## About this exercise
Within the entries below, find the portion that opens with the line containing "(Fm-3m): volume 10.13" and closes with the line containing "NbTaC2 (space group". Retype that portion exactly and only.

## Exercise input

First-principles data

When amorphous In0.69Zn0.23Ge0.08Ox is calculated with r²SCAN+rVV10 (remark: a learned potential made the glass), the density is 6.457 g/cm³, the Young's modulus is 97.6 GPa, the mean coordination of the cations is 5.23, the mean bond length is 2.102 Å and the formation energy is -1.73 eV/atom.

When amorphous Al0.43Zr0.38Hf0.19Ox is calculated with r²SCAN (remark: a learned potential made the glass), the static dielectric constant is 17.8.

When amorphous Al54La46 oxynitride with 14% N is calculated with r²SCAN+rVV10 (remark: a learned potential made the glass), the density is 4.860 g/cm³, the Young's modulus is 94.0 GPa, the mean coordination of the cations is 5.34, the mean bond length is 2.220 Å and the formation energy is -3.16 eV/atom.

When amorphous Si0.65Ca0.35Ox is calculated with r²SCAN (remark: a learned potential made the glass), the static dielectric constant is 6.79.

We ran r²SCAN with HSE06's shift on amorphous Ta0.61Ba0.39Ox (remark: a learned potential made the glass) and found that its computed Tauc gap is 5.11 eV and its refractive index at 633 nm is 1.922.

When amorphous Al0.37B0.33Si0.22La0.08Ox is calculated with r²SCAN+rVV10 (remark: a learned potential made the glass), the density is 2.895 g/cm³, the Young's modulus is 76.2 GPa, the mean coordination of the cations is 4.08, the mean bond length is 1.757 Å and the formation energy is -2.98 eV/atom.

When amorphous In79Zn11Al10 oxide is calculated with r²SCAN+rVV10 (remark: a learned potential made the glass), the density is 6.510 g/cm³, the Young's modulus is 108 GPa, the mean coordination of the cations is 5.34, the mean bond length is 2.112 Å and the formation energy is -1.90 eV/atom.

When amorphous Zr0.57Ta0.27Si0.1Nb0.06Ox is calculated with r²SCAN+rVV10 (remark: a learned potential made the glass), the density is 5.801 g/cm³, the Young's modulus is 101 GPa, the mean coordination of the cations is 5.99, the mean bond length is 2.050 Å and the formation energy is -3.34 eV/atom.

{"formula": "stannite-type GaZn2CuS4", "case": "-1% uniaxial strain along [001]", "xc": "r2SCAN", "lowest optical phonon at the zone centre (negative if imaginary) [cm⁻¹]": 86.98, "mean electronic relative permittivity": 6.289, "long-wavelength refractive index (mean over directions)": 2.508}
{"formula": "TiZrHf2O8", "sg": "C222", "case": "+1% biaxial strain in the (001) plane", "xc": "PBEsol", "remark": "without LO-TO splitting", "highest zone-center phonon frequency [cm-1]": 817}
{"formula": "Zn2EuNa", "sg": "P4/mmm", "xc": "SevenNet-l3i5 (machine-learned potential)", "remark": "not the ground state", "bulk modulus [GPa]": 20}
{"formula": "TiC (titanium carbide)", "sg": "P3m1", "xc": "PBE", "volume [Å³/atom]": 11.4, "observed": "TiC (Fm-3m): volume 10.13 Å³/atom (diffraction)"}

Simulation summary

1. S substituting for Sc at the Σ3 (112)[1-10] symmetric tilt grain boundary in L12 Al3Sc, substituting for Sc 0.5 Å from the boundary plane, one solute atom per 1.64 nm²: r2SCAN meta-GGA (remark: not checked against measurements; the solute relaxes over 1 Å off that site) solute binding energy relative to a substitutional site in bulk Al3Sc, negative if bound -1.80 eV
Calculations on the reaction Ru(C6H6)(chd)* → Ru(cyclo[CCHCHCHCHCH])(chd)* + H* on Ru(0001) precovered with 1.3 C6H6 per nm² (1.59 nm² cell, chd: 1,3-cyclohexadiene) with harmonic transition-state theory on r2SCAN+rVV10//rev-vdW-DF2 (remark: the same calculation in rev-vdW-DF2 missed its lab check on clean surfaces' barriers; the barrier may be too high, as the path starts above the reactants' lowest state; any barrier to entering the layer is left out) yield a log10 of the probability of reaction per impinging gas molecule at 300 °C, provided the layer does not block it of 0.0.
Simulation summary

BaS (11-20) surface (space group P6_3/mmc), film 10.9 angstroms in thickness by MACE-MPA-0 (machine-learned potential) => E_surf 0.58 J m⁻²
hcp Re (11-20) surface, film 9.7 angstroms in thickness by DFT (r2SCAN) (remark: doubtful: it includes the strain energy of another functional's geometry) => E_surf 3.20 J m⁻²
NbTaC2 (space group P4/mmm) by PET-MAD-S 1.6 (machine-learned potential) => V/N 11.2 Å3/atom
CuInO2 (space group P6_3/mmc), Sn_In, doped with 25% tin and biaxially strained by -3.6% in the (0001) plane by DFT-PBEsol => cell parameter a 3.181 Å, lattice parameter c 11.94 Å, ⟨d⟩ from the doped site to its 6 NNs 2.207 Å, relative change in mean atomic volume 1.182 %
LaI3 (space group R-3) by PBE+D3(BJ) => static ε_r 7.4
CsRbPdHgI6 (space group I-4m2) by DFT-PBE (remark: doubtful) => hole effective mass (harmonic mean over directions) 1.263 mₑ
Sc2CN (space group P4/mmm) by DFT-PBEsol => V/N 11.8 Å3/atom
SnSi3O8 (space group C2), In substituting for Si (site 2 of 2), 1 in 6 by DFT-PBEsol => substitutional energy 7.17 eV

DFT results

Q: What does DFT (PBEsol) give for an In3P2Sb(11-20) slab [P3m1] (slab thickness = 8.6 Å)?
A: The average distance from each atom to its closest neighbor is 2.575 Å, the vertical distance between the film's topmost and bottommost nuclei is 7.706 Å and the shortest nearest-neighbor distance is 2.514 Å.

Q: What does DFT (PBE) give for a Cd3Hg2SeTe4(100) slab [I-4m2] (slab thickness = 9.3 Å)?
A: The average distance from each atom to its closest neighbor is 2.768 Å, the vertical distance between the film's topmost and bottommost nuclei is 7.874 Å and the shortest nearest-neighbor distance is 2.627 Å.

Task: estimate the DFT (PBE) result for the (110) surface of Heusler TiCo2Mn [Fm-3m] (4.1 Å film) (remark: doubtful).
Answer: average distance from each atom to its closest neighbor 2.372 Å, vertical distance between the film's topmost and bottommost nuclei 2.170 Å and shortest nearest-neighbor distance 2.344 Å

Task: estimate the DFT (PBE) result for a fluorite-type nickel disilicide(111) slab (slab thickness = 18.9 Å).
Answer: average distance from each atom to its closest neighbor 2.341 Å, vertical distance between the film's topmost and bottommost nuclei 17.05 Å and shortest nearest-neighbor distance 2.315 Å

Calculated properties

## V4Pd5 (#139), (001) surface plane, thickness t = 5.5 Å
HISS results
remark: doubtful: it includes the strain energy of another functional's geometry
surface formation energy: 1.50 J/m^2

## Mg2ZrIr3 (Cmmm)
DFT (PBEsol) results
lowest optical phonon frequency at Γ (imaginary shown as negative): 79.32 cm-1

## Pt6Ni5Zn (Immm), (001) surface, 5.7 Å film
DFT (PBEsol) results
remark: doubtful: the k-mesh, or the interpolation on it, may be too coarse
net spin moment: 0.35 μB per atom

## TaRh2Ga (#123)
r2SCAN meta-GGA results
cell volume per atom: 14.5 Å³/atom

## Hf5Ta2C7 (P-1), neutral B interstitial, 28-atom cell
rev-vdW-DF2 results
DOS within ~0.4 eV of EF: 0.228 states/eV per atom

## Ca2CdSb2 (#62)
DFT (PBEsol) results
unit cell dimension a: 7.137 Å
b-axis lattice constant: 4.597 Å
cell parameter along the c axis: 17.36 Å
mass per unit volume: 5.085 g/cm3
average nearest-neighbour interatomic distance: 2.964 Å
minimum distance between any two atoms: 2.828 Å
observed: a = 7.254, b = 4.603, c = 17.521 Å (120 K, diffraction, on the paper's own axes)

## Cu4ZnAl (#12), (010) surface plane, thickness t = 7.0 Å
DFT (PBEsol) results
workfunction: 4.47 eV

## HfCo5 (#216), Ni-for-Co substitution (16-fold site), site fraction 1/20
r2SCAN meta-GGA results
DOS within ~0.4 eV of EF: 1.029 states/eV per atom
spin polarization ratio near the Fermi energy: -63.66 %
total spin magnetic moment of the cell: 28.96 μ_B
largest atomic spin magnetic moment: 1.877 μ_B

## Y2Rh3PdIn2 (#156), neutral antisite Pd on the Rh sublattice (next to 3 In, 1 Pd, 3 Rh and 4 Y), 32-atom supercell
r2SCAN+SOC results
DOS within ~0.4 eV of EF: 0.564 states/eV per atom

## ordered NbAs0.125P0.875 (#38), C-for-P substitution (site 3 of 5), site fraction 1/14
optPBE-vdW results
DOS within ~0.4 eV of EF: 0.387 states/eV per atom

## TaNb5C3 (#146), neutral Ta self-interstitial, 36-atom simulation cell, with respect to the elemental phases
TM results
remark: doubtful: it includes the strain energy of another functional's geometry
E_form: 6.92 eV

## rutile VO2 (P42/mnm), Y substituting for V, 1 in 8
HISS results
total spin magnetic moment of the cell: 6 μ_B
largest atomic spin magnetic moment: 0.899 μ_B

## Solution to the problem
{"formula": "TiC (titanium carbide)", "sg": "P3m1", "xc": "PBE", "volume [Å³/atom]": 11.4, "observed": "TiC (Fm-3m): volume 10.13 Å³/atom (diffraction)"}

Simulation summary

1. S substituting for Sc at the Σ3 (112)[1-10] symmetric tilt grain boundary in L12 Al3Sc, substituting for Sc 0.5 Å from the boundary plane, one solute atom per 1.64 nm²: r2SCAN meta-GGA (remark: not checked against measurements; the solute relaxes over 1 Å off that site) solute binding energy relative to a substitutional site in bulk Al3Sc, negative if bound -1.80 eV
Calculations on the reaction Ru(C6H6)(chd)* → Ru(cyclo[CCHCHCHCHCH])(chd)* + H* on Ru(0001) precovered with 1.3 C6H6 per nm² (1.59 nm² cell, chd: 1,3-cyclohexadiene) with harmonic transition-state theory on r2SCAN+rVV10//rev-vdW-DF2 (remark: the same calculation in rev-vdW-DF2 missed its lab check on clean surfaces' barriers; the barrier may be too high, as the path starts above the reactants' lowest state; any barrier to entering the layer is left out) yield a log10 of the probability of reaction per impinging gas molecule at 300 °C, provided the layer does not block it of 0.0.
Simulation summary

BaS (11-20) surface (space group P6_3/mmc), film 10.9 angstroms in thickness by MACE-MPA-0 (machine-learned potential) => E_surf 0.58 J m⁻²
hcp Re (11-20) surface, film 9.7 angstroms in thickness by DFT (r2SCAN) (remark: doubtful: it includes the strain energy of another functional's geometry) => E_surf 3.20 J m⁻²
NbTaC2 (space group P4/mmm) by PET-MAD-S 1.6 (machine-learned potential) => V/N 11.2 Å3/atom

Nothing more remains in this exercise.